WHAT THE TASK REQUIRES:
According to the passage on Roy Ward Baker below, which film was shot predominantly on a small crane?

Mayer also focuses on the social and political influences that both supported and destabilised Baker’s career. In 1942 Baker volunteered to work with the War Office, directing the Home Guard Town Fighting Series for the Army Kinematograph Service Film Production Unit when he was twenty-six years old. He worked on eight ‘informational’ productions for AKS until 1945.
Mayer argues that Baker’s postwar career developed indirectly and was characterised by interruption and instability, success and disappointment. In 1946 he made The October Man, a postwar British noir film that Mayer suggests falls into the ‘maladjusted veteran’ cycle. The October Man was critically well received; Mayer supports this by referring to a range of reviews; including one linking Baker to Orson Welles. This was a high point for Baker, but by 1948 he described his career as ‘travelling on a descending curve’. In 1950 Baker completed Morning Departure, a film that had a release date that unfortunately coincided with the collision of the HMS Truculent in the Thames, a tragic incident that claimed the lives of sixty-four sailors. Morning Departure was changed to include a foreword that paid tribute to the sailors. With the inclusion of the actual disaster in the film’s promotion, the film was a box-office success.
Mayer also outlines Baker’s role in the development of new cinematic technologies and his experiences of filmmaking in Britain, the US and Hong Kong. In Hollywood, Baker directed Inferno (1953), which was shot in stereoscope. While this was an innovative method of production, the film received a limited release due to the specific conditions required for exhibition. Nevertheless, Inferno is considered one of the most sophisticated of the 1950s experiments in 3D technology. With the Rank studio production Passage Home (1954), Baker experimented with innovations in ‘blue backing’, an advance on back projection that allowed filmmakers to link foregrounds to backgrounds during production. Tiger in the Smoke (1956) was shot predominantly on a small crane to connote an atmosphere of evil. Mayer devotes a chapter to the latter stage of Baker’s career as he moved towards the production of sensational exploitation and horror films for Hammer and Amicus studios between 1967 and 1980. At the Shaw Studios in Hong Kong, Baker directed an East–West fusion with The Legend of the Seven Golden Vampires (1973).
Roy Ward Baker constitutes the ninth volume in the British Film Makers series, edited by Brian McFarlane and Neil Sinyard. The series editors do not limit the writers to any single theoretical methodology, and this plurality is one of the strengths of Mayer’s book. Throughout, Mayer adopts a range of approaches, including detailed reference to film and institutional historiographies, theories of melodrama, questions of cinematic realism and the impact of social-issue problem films. Mayer’s book includes an impressively detailed filmography spanning Baker’s long career in film and television.

SUPPLIED RECORDS:
Values estimated by a neural network for real and hypothetical materials (not first-principles results).

When Ti3Cd6AgSn2Te (space group Imm2, No. 44) is calculated with ML-r2SCAN meta-GGA, the electronic density of states N(E_F) with SO coupling is 0.356 per eV per atom.
When Cr2GeTe2Se8 (space group I222) is calculated with ML-r2SCAN+rVV10, the SOC-corrected cohesive energy is 3.15 eV per atom.
We ran ML-r2SCAN+rVV10 shifted to the HSE06 gap on CaSrSbI (space group R-3m, No. 166) and found that its optical absorption coefficient for vertical transitions at a wavelength of 589 nm is 0.0 per μm.
When La12Ir9Pd14Rh (space group Cm, No. 8) is calculated with ML-r2SCAN meta-GGA, the ratio of absorption cross-section to particle volume for a small sphere suspended in water at wavelengths of 700 to 1350 nm is 4.36 μm²/μm³.
When MgZr2Cu9 (space group P4/mmm) is calculated with ML-r2SCAN meta-GGA, the CIE 1976 lightness is 78.0.
When La2Al4AuGa3 (space group P-4m2, No. 115) is calculated with ML-r2SCAN meta-GGA, the unscreened Drude plasma frequency ħω_p is 2.97 eV.
We ran ML-r2SCAN meta-GGA on IrSn4 (space group I4/m, No. 87) and found that its spin polarization of the density of states at the Fermi level is 2 %.
When PtTa5Mn4 (space group P4/mmm, No. 123) is calculated with ML-r2SCAN meta-GGA, the product of bulk resistivity and mean free path (ρ_0λ) along the optimal axis is 14.7 ×10⁻¹⁶ Ω m².
We ran ML-r2SCAN+rVV10 and r2SCAN on SrIn2S4 (space group Cccm) and found that its hole effective mass including the polaron correction is 1.48 m_0.
We ran ML-r2SCAN meta-GGA on La3Ti24Ga7Co2Au3 (space group I-4m2) and found that its lowest unscreened intraband plasma energy over electric-field directions is 1.07 eV.
We ran ML-r2SCAN meta-GGA on Sn2TiZn (space group P4/mmm) and found that its cohesive energy is 3.15 eV per atom.
We ran ML-r2SCAN+rVV10 on ScCrMn3P5 (space group P-6m2, No. 187) and found that its energy of the lowest non-ferromagnetic order relative to the ferromagnetic state is -50 meV per magnetic atom.
We ran ML-r2SCAN+U+rVV10 on Ca3VCl8 (space group R-3m) and found that its energy of the next same-spin conduction band above the lowest conduction band is 0.10 eV.
We ran ML-r2SCAN+rVV10 shifted to the HSE06 gap on C13H15Cl2MgO2 (space group P1) and found that its 589 nm birefringence is 0.244.
When FeTiPO6 (space group P-31c, No. 163) is calculated with ML-r2SCAN+U, the ∂E_g/∂p is 16 meV/GPa.
We ran ML-r2SCAN meta-GGA on BaZr3O4N2 (space group Pm, No. 6) (at T = 300 K) and found that its lattice thermal conductivity κ_L for 100 nm grains is 2.73 W/m·K.
When CaSrHf2O6 (space group C2/c, No. 15) is calculated with ML-r2SCAN and HSE06, the refractive index is 1.81.
When the hexagonal ZrNi3(10-10)/trigonal GST(0001) interface is calculated with ML-r2SCAN+rVV10 with HSE06 band edges (remark: this method failed a lab check), the p-type SBH is 0.20 eV.
We ran ML-r2SCAN meta-GGA on a neutral In vacancy (VIn) in CuInGeSe4 (space group I-4, No. 82) (In-rich regime) and found that its unrelaxed defect formation energy is 4.04 eV.
We ran ML-r2SCAN meta-GGA on NiHg (space group Pm-3m) and found that its resistivity–mean free path product (ρλ) is 8.4 ×10⁻¹⁶ Ω m².
When VCo2Cu (space group Fm-3m, No. 225) is calculated with ML-r2SCAN meta-GGA, the spin wave (SW) bandwidth W_SW is 440 meV.
We ran ML-r2SCAN+U shifted to the HSE06 gap on FrMo2O3(PO4)2 (space group P2_1/c, No. 14) and found that its predicted energy difference ΔE (absorption onset minus band gap) is 0.139 eV.
When Ba4IrAgZn2 (space group P-6m2, No. 187) is calculated with ML-r2SCAN+rVV10, the interband contribution to ε_2 at 1 eV is 26.5.
We ran ML-r2SCAN meta-GGA on ZrB8 (space group Cm, No. 8) (remark: probably metallic, and in good metals electrons carry most of the heat) and found that its minimum lattice thermal conductivity is 2.89 W/m·K.
When V5Zn2Sn8Hg6Au9 (space group P1, No. 1) is calculated with ML-r2SCAN meta-GGA, the interband contribution to ε_2 at 1 eV is 38.0.
We ran ML-r2SCAN meta-GGA on Ti5Pt6Pd (space group Immm, No. 71) and found that its interband contribution to ε_2 at 0.5 eV is 72.
We ran ML-r2SCAN meta-GGA on the (120) surface plane of Ca3Mg2Mo5O20 (space group Ibam, No. 72) and found that its tensile surface stress τ averaged over in-plane directions is 0.46 N/m.
We ran ML-r2SCAN meta-GGA on Sr2Pt6Zn (space group P-3m1, No. 164) and found that its solar energy absorption of an opaque layer is 41.7 %.
When Ca2PdTiO6 (space group P21/c) is calculated with ML-r2SCAN meta-GGA, the density is 4.88 g/cm^3.
We ran ML-r2SCAN+SOC on C18H10F2N2O4 (space group P2_1/c, No. 14) and found that its valence-band spin-splitting coefficient α is 0.0000 eV Å.
We ran ML-r2SCAN meta-GGA on Y6TlS2Se3 (space group C2/m, No. 12) and found that its electronic density of states at the Fermi level N(E_F) is 0.392 per eV per atom.
When MoO3 (molybdenum trioxide) (space group P-1, No. 2) (at T = 300 K) is calculated with ML-r2SCAN meta-GGA, the lattice thermal conductivity κ_L for 100 nm grains is 4.15 W/m·K.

WORKED SOLUTION:
Tiger in the Smoke (1956).